- Directions for this task
Answer these questions from the blog post on creating killer collateral.
1. What is the goal of the external research?
2. Where does the internal research take place?
3. Which three kinds of collateral are named in parentheses in the stage about agreeing on the concept?
━━ Selected text ━━
Wednesday, November 09, 2005

Creating Killer Collateral

In the previous blog, I talked about design as part of the marketing strategy.
In this one, I would like to discuss how to create killer collateral.

  1. Market research. Yes, there we go again, and this time it must be an external and an internal one.
    The goal of the external research is to map the wants, needs and expectations of the target audience.
    What kind of collateral do they want to receive? Do they like to read white papers with (technical) product info or do they prefer to get a sample of the product to test?
    The internal research takes place within the company.
    Key questions are:
    What image does the company (management and employees alike) want to project?
    How do they see their own company?
    Since budget restrains come into play as well, clear priorities must be listed.
  2. Agree on the concept and integrate it into the corporate communications plan.
    In this stage, it is not only important to decide which collateral should be produced (brochure, newsletter, demo kit) but also the production deadline and the frequency of updates.
━━━
━━ Material shown ━━
Co<sub>3</sub>Ga<sub>4</sub> (C2/m); r²SCAN; density of states at the Fermi level: 0.24 per eV per atom
Ba<sub>4</sub>RhAg (C2/c); r²SCAN+rVV10; density of states at the Fermi level: 0.39 per eV per atom
K<sub>3</sub>SrAm<sub>2</sub>O<sub>6</sub> (C2/m); r²SCAN; density of states at the Fermi level: 0.083 per eV per atom
LaPd<sub>2</sub>Al (Pnma); r²SCAN; density of states at the Fermi level: 0.47 per eV per atom
LaMgIn<sub>2</sub>Al (I-4m2); r²SCAN; density of states at the Fermi level: 0.54 per eV per atom
Sc<sub>13</sub>Ni<sub>6</sub>In (R-3m); r²SCAN; density of states at the Fermi level: 0.93 per eV per atom
TiMoBi (Cmcm); r²SCAN+rVV10; density of states at the Fermi level: 0.94 per eV per atom
Nb<sub>4</sub>C<sub>3</sub>P (P6<sub>3</sub>/mmc); r²SCAN; density of states at the Fermi level: 0.24 per eV per atom
BaCrRuP2 (I-4m2); r²SCAN; density of states at the Fermi level: 0.37 per eV per atom
ZrTiNi (Pnma); r²SCAN; density of states at the Fermi level: 0.82 per eV per atom
CaIrSn (P-62m); r²SCAN; density of states at the Fermi level: 0.48 per eV per atom
Ta<sub>6</sub>AlSi (Pm-3); r²SCAN; density of states at the Fermi level: 1.28 per eV per atom
Ca3Mg3In2 (P-62m); r²SCAN; density of states at the Fermi level: 0.50 per eV per atom
Mg<sub>2</sub>PtCu (Pmmm); r²SCAN; density of states at the Fermi level: 0.28 per eV per atom
Sr<sub>6</sub>MgAg<sub>5</sub> (Immm); r²SCAN; density of states at the Fermi level: 0.91 per eV per atom
NiRhGe<sub>2</sub> (Pmc2<sub>1</sub>); r²SCAN; density of states at the Fermi level: 0.36 per eV per atom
━━━
- Task answer
1. The goal of the external research is to map the wants, needs and expectations of the target audience.
2. The internal research takes place within the company.
3. The three kinds named are a brochure, a newsletter and a demo kit.